Hermitian operators have real eigenvalues.

Proof

Let $\hat{H}$ be a Hermitian operator on an inner product space $V$ over the field of complex numbers, $\C$. That is, $\hat{H}=\hat{H}^\dagger$.

Then for an eigenvector $\mid x \rangle \in V, \mid x \rangle \not= \mid 0 \rangle$ and eigenvalue $\lambda \in \C$,

$\hat{H}\mid x \rangle= \lambda \mid x \rangle$

We know for a general operator $\hat{A}$ on $V$, the following holds:

$\langle x \mid \hat{A} \mid y \rangle = \langle y \mid \hat{A}^\dagger \mid x \rangle^*$ for any $\mid x \rangle , \mid y \rangle \in V$, where $^*$ denotes the complex conjugate.

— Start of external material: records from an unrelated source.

# Simulated properties of SrEuCdSe3O9, polymorph F1 (part 3 of 5)

The nominal charges in SrEuCdSe3O9 are Sr +2, Eu +2, Cd +2, Se +4 and O -2. A structure search gave the polymorphs and their orderings their names. Our DFT code, like VASP, is a plane-wave DFT code. These logs supplement a report on the compound, whose other calculations supply the inputs that aren't derived here.

F1-1, one ordering of polymorph F1, as relaxed in r²SCAN+rVV10 with no U, in fractional coordinates:
P1; a 9.462, b 9.638, c 10.857, α 83.6, β 81.4, γ 65.1
Sr 0.477 0.623 0.749
Sr 0.572 0.714 0.342
Sr 0.765 0.612 0.983
Sr 0.849 0.711 0.571
Eu 0.194 0.043 0.915
Eu 0.819 0.960 0.092
Eu 0.903 0.059 0.681
Eu 0.096 0.953 0.323
Cd 0.239 0.390 0.997
Cd 0.431 0.277 0.666
Cd 0.516 0.363 0.242
Cd 0.153 0.306 0.419
Se 0.568 0.935 0.828
Se 0.023 0.379 0.766
Se 0.650 0.285 0.897
Se 0.100 0.736 0.835
Se 0.919 0.271 0.163
Se 0.350 0.690 0.109
Se 0.990 0.614 0.225
Se 0.434 0.071 0.170
Se 0.233 0.597 0.494
Se 0.678 0.058 0.436
Se 0.316 0.979 0.556
Se 0.753 0.395 0.502
O 0.636 0.041 0.719
O 0.634 0.238 0.053
O 0.460 0.364 0.858
O 0.038 0.428 0.612
O 0.335 0.147 0.558
O 0.035 0.627 0.942
O 0.329 0.523 0.104
O 0.352 0.233 0.252
O 0.332 0.133 0.043
O 0.212 0.299 0.807
O 0.317 0.437 0.410
O 0.334 0.534 0.622
O 0.997 0.366 0.050
O 0.956 0.556 0.377
O 0.803 0.700 0.181
O 0.374 0.755 0.958
O 0.680 0.447 0.886
O 0.359 0.952 0.251
O 0.654 0.895 0.428
O 0.669 0.579 0.554
O 0.652 0.427 0.377
O 0.538 0.608 0.149
O 0.655 0.756 0.769
O 0.677 0.902 0.948
O 0.306 0.719 0.416
O 0.293 0.915 0.707
O 0.127 0.058 0.516
O 0.714 0.112 0.284
O 0.012 0.779 0.237
O 0.673 0.301 0.615
O 0.996 0.215 0.777
O 0.012 0.914 0.897
O 0.990 0.774 0.716
O 0.866 0.976 0.481
O 0.003 0.086 0.109
O 0.023 0.235 0.286
Sr has 7 O at 2.44–2.70 Å; Eu has 7 O at 2.42–2.70 Å; Cd has 6 or 7 O at 2.27–2.60 Å; Se has 3 O at 1.69–1.74 Å.
By those neighbours, the Sr polyhedra share corners and edges with one another and form chains; the Eu polyhedra share corners and edges with one another and form chains; the Cd polyhedra share corners and edges with one another and form chains; no two Se share an anion. All the bonds between cations and anions together form a three-dimensional network.

F1-107, an ordering of polymorph F1, as relaxed in r²SCAN+rVV10 with no U, in fractional coordinates:
P1; a 9.464, b 9.668, c 10.832, α 83.5, β 81.4, γ 65.1
Sr 0.760 0.619 0.990
Sr 0.237 0.385 0.011
Sr 0.431 0.283 0.648
Sr 0.187 0.035 0.905
Eu 0.489 0.623 0.755
Eu 0.574 0.722 0.352
Eu 0.520 0.371 0.244
Eu 0.140 0.296 0.419
Cd 0.855 0.703 0.582
Cd 0.815 0.970 0.086
Cd 0.907 0.053 0.663
Cd 0.099 0.945 0.329
Se 0.588 0.935 0.824
Se 0.010 0.374 0.768
Se 0.656 0.280 0.894
Se 0.089 0.741 0.828
Se 0.898 0.262 0.165
Se 0.353 0.714 0.107
Se 0.982 0.646 0.227
Se 0.425 0.065 0.172
Se 0.232 0.606 0.493
Se 0.692 0.040 0.439
Se 0.319 0.953 0.555
Se 0.772 0.399 0.504
O 0.661 0.041 0.720
O 0.621 0.223 0.047
O 0.469 0.366 0.849
O 0.037 0.444 0.618
O 0.342 0.118 0.553
O 0.022 0.623 0.920
O 0.325 0.553 0.104
O 0.336 0.247 0.229
O 0.325 0.099 0.047
O 0.198 0.294 0.810
O 0.321 0.427 0.434
O 0.343 0.570 0.613
O 0.974 0.376 0.075
O 0.960 0.587 0.380
O 0.793 0.726 0.186
O 0.394 0.760 0.953
O 0.680 0.442 0.904
O 0.347 0.965 0.279
O 0.671 0.872 0.457
O 0.684 0.578 0.565
O 0.661 0.438 0.384
O 0.538 0.630 0.156
O 0.676 0.754 0.766
O 0.681 0.902 0.953
O 0.303 0.711 0.385
O 0.305 0.897 0.709
O 0.127 0.032 0.520
O 0.698 0.087 0.283
O 0.007 0.812 0.221
O 0.702 0.294 0.611
O 0.992 0.209 0.753
O 0.000 0.910 0.900
O 0.988 0.792 0.699
O 0.883 0.970 0.472
O 0.977 0.097 0.088
O 0.004 0.204 0.289
Sr has 7 O at 2.44–2.68 Å; Eu has 7 O at 2.45–2.70 Å; Cd has 6 or 7 O at 2.29–2.56 Å; Se has 3 O at 1.69–1.74 Å.
By those neighbours, the Sr polyhedra share corners and edges with one another and form isolated groups; the Eu polyhedra share corners and edges with one another and form isolated groups; the Cd polyhedra share corners and edges with one another and form isolated groups; no two Se share an anion. All the bonds between cations and anions together form a three-dimensional network.

A calculation below may use another cell or other axes, or relax the structure again.

## Infrared spectrum and reflectivity: polymorph F1 of SrEuCdSe3O9

Polymorph F1 of SrEuCdSe3O9 has several orderings, and each that is calculated stands for those nearest to it. At 300 K, ordering F1-1 (P1) stands for 74% and ordering F1-107 (P1) stands for 17% of the polymorph. Orderings that stand for the other 10% weren't taken further.

### Ordering F1-1 (P1)

#### The lines

A vibration absorbs infrared light if it moves charge. Its dipole p is the sum over the atoms of the Born charge times the mass-weighted eigenvector over the root of the mass. The modes are from r²SCAN+rVV10 with a Hubbard U of 8.93 eV on Eu and the Born charges from HSE06, both in our DFT code. A line's strength, averaged over directions, is 974.88 |p|² in km/mol of cells, with p in e/√amu. For the strongest, at 722 cm⁻¹ (A), that is 974.88 × 3.12761 = 3049.0 km/mol, or 762.3 for each of the cell's 4 formula units.

The log of the vibrations tells of the spins and the U.

| cm⁻¹ | µm | Symmetry | Strength (km/mol per formula unit) | Share of all (%) | Share along x, y, z (%) | Kinetic energy and motion |
| --- | --- | --- | --- | --- | --- | --- |
| 53.8 | 186.0 | A | 0.269 | 0.0 | 98 1 1 | Eu 35%, O 23%, Cd 15% |
| 59.9 | 166.9 | A | 0.713 | 0.0 | 30 69 0 | Eu 38%, O 25%, Se 19% |
| 61.2 | 163.4 | A | 0.872 | 0.0 | 1 68 31 | Eu 32%, O 25%, Se 20% |
| 61.5 | 162.7 | A | 0.307 | 0.0 | 1 81 19 | Eu 38%, Cd 24%, Se 18% |
| 64.4 | 155.3 | A | 3.27 | 0.0 | 1 34 65 | Cd 31%, O 29%, Se 18% |
| 65.2 | 153.4 | A | 0.344 | 0.0 | 6 1 93 | Cd 36%, Se 20%, O 17% |
| 68.9 | 145.1 | A | 0.247 | 0.0 | 0 90 10 | Eu 39%, Cd 23%, Se 17% |
| 70.2 | 142.5 | A | 6.72 | 0.1 | 68 1 32 | Cd 34%, O 21%, Sr 20% |
| 71.8 | 139.2 | A | 0.920 | 0.0 | 39 35 25 | Cd 30%, Eu 24%, O 17% |
| 73.2 | 136.6 | A | 0.405 | 0.0 | 1 11 88 | Eu 23%, Se 23%, O 21% |
| 77.2 | 129.5 | A | 0.312 | 0.0 | 59 7 34 | Se 34%, Eu 25%, O 20% |
| 78.8 | 126.9 | A | 0.118 | 0.0 | 66 6 29 | Eu 35%, Se 24%, O 18% |
| 80.6 | 124.1 | A | 1.08 | 0.0 | 51 40 9 | Se 24%, Cd 24%, Eu 24% |
| 81.3 | 123.0 | A | 0.245 | 0.0 | 61 35 4 | Eu 33%, Se 27%, O 19% |
| 83.5 | 119.8 | A | 0.362 | 0.0 | 40 4 56 | Eu 34%, Cd 24%, Se 19% |
| 84.6 | 118.2 | A | 1.63 | 0.0 | 1 0 98 | Se 26%, O 23%, Eu 22% |
| 85.8 | 116.5 | A | 0.385 | 0.0 | 7 61 32 | O 26%, Eu 23%, Se 23% |
| 88.4 | 113.2 | A | 0.664 | 0.0 | 2 46 52 | Se 33%, O 28%, Cd 19% |
| 90.6 | 110.4 | A | 0.884 | 0.0 | 32 8 60 | Cd 31%, Se 22%, Sr 20% |
| 91.1 | 109.7 | A | 1.95 | 0.0 | 5 1 94 | Se 29%, Eu 21%, O 20% |
| 92.2 | 108.5 | A | 3.87 | 0.1 | 5 27 68 | O 27%, Se 24%, Eu 18% |
| 93.4 | 107.0 | A | 0.701 | 0.0 | 3 30 67 | Eu 25%, Se 24%, O 23% |
| 96.6 | 103.5 | A | 1.78 | 0.0 | 4 88 7 | Se 32%, O 29%, Eu 25% |
| 98.4 | 101.6 | A | 0.401 | 0.0 | 32 19 49 | Se 33%, O 29%, Cd 16% |
| 100.3 | 99.7 | A | 2.20 | 0.0 | 75 3 22 | Se 31%, O 30%, Eu 19% |
| 102.3 | 97.8 | A | 1.06 | 0.0 | 87 7 6 | Cd 34%, Sr 19%, Se 19% |
| 103.1 | 97.0 | A | 0.586 | 0.0 | 30 52 18 | Eu 28%, Cd 27%, Se 24% |
| 104.2 | 96.0 | A | 5.66 | 0.1 | 69 30 1 | Se 32%, O 22%, Eu 20% |
| 106.6 | 93.8 | A | 41.9 | 0.6 | 45 4 51 | O 24%, Se 22%, Eu 20% |
| 107.5 | 93.0 | A | 8.12 | 0.1 | 28 7 65 | Se 26%, Sr 25%, O 21% |
| 107.8 | 92.8 | A | 20.5 | 0.3 | 37 13 50 | Se 30%, O 27%, Cd 21% |
| 109.3 | 91.5 | A | 43.5 | 0.6 | 42 7 51 | Se 36%, O 32% |
| 110.4 | 90.6 | A | 7.21 | 0.1 | 49 38 12 | Se 37%, O 30%, Sr 16% |
| 110.7 | 90.3 | A | 41.1 | 0.5 | 11 14 75 | O 39%, Se 28%, Sr 16% |
| 112.4 | 89.0 | A | 38.2 | 0.5 | 99 1 0 | O 42%, Se 37%; shifts SeO₃ groups |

Noting $\hat{H}=\hat{H}^\dagger$ gives:

$\langle x \mid \hat{H} \mid y \rangle = \langle y \mid \hat{H} \mid x \rangle^*$

Now we compute:

$\langle x \mid \hat{H} \mid x \rangle = \langle x \mid (\hat{H} \mid x \rangle) = \langle x \mid \lambda \mid x \rangle = \lambda \langle x \mid x \rangle$

Using our previous result,

$\langle x \mid \hat{H} \mid x \rangle = \langle x \mid \hat{H} \mid x \rangle^* = \lambda \langle x \mid x \rangle$

gives

$\lambda \langle x \mid x \rangle = (\lambda \langle x \mid x \rangle)^*$

Recalling the conjugate symmetry property of the inner product, we can see that:

$\langle x \mid x \rangle = \langle x \mid x \rangle^*$

which is true if and only if $\langle x \mid x \rangle \in \R$.

So

$\lambda \langle x \mid x \rangle = \lambda^* \langle x \mid x \rangle$

$\lambda = \lambda^*$

Therefore $\lambda \in \R$.

$\blacksquare$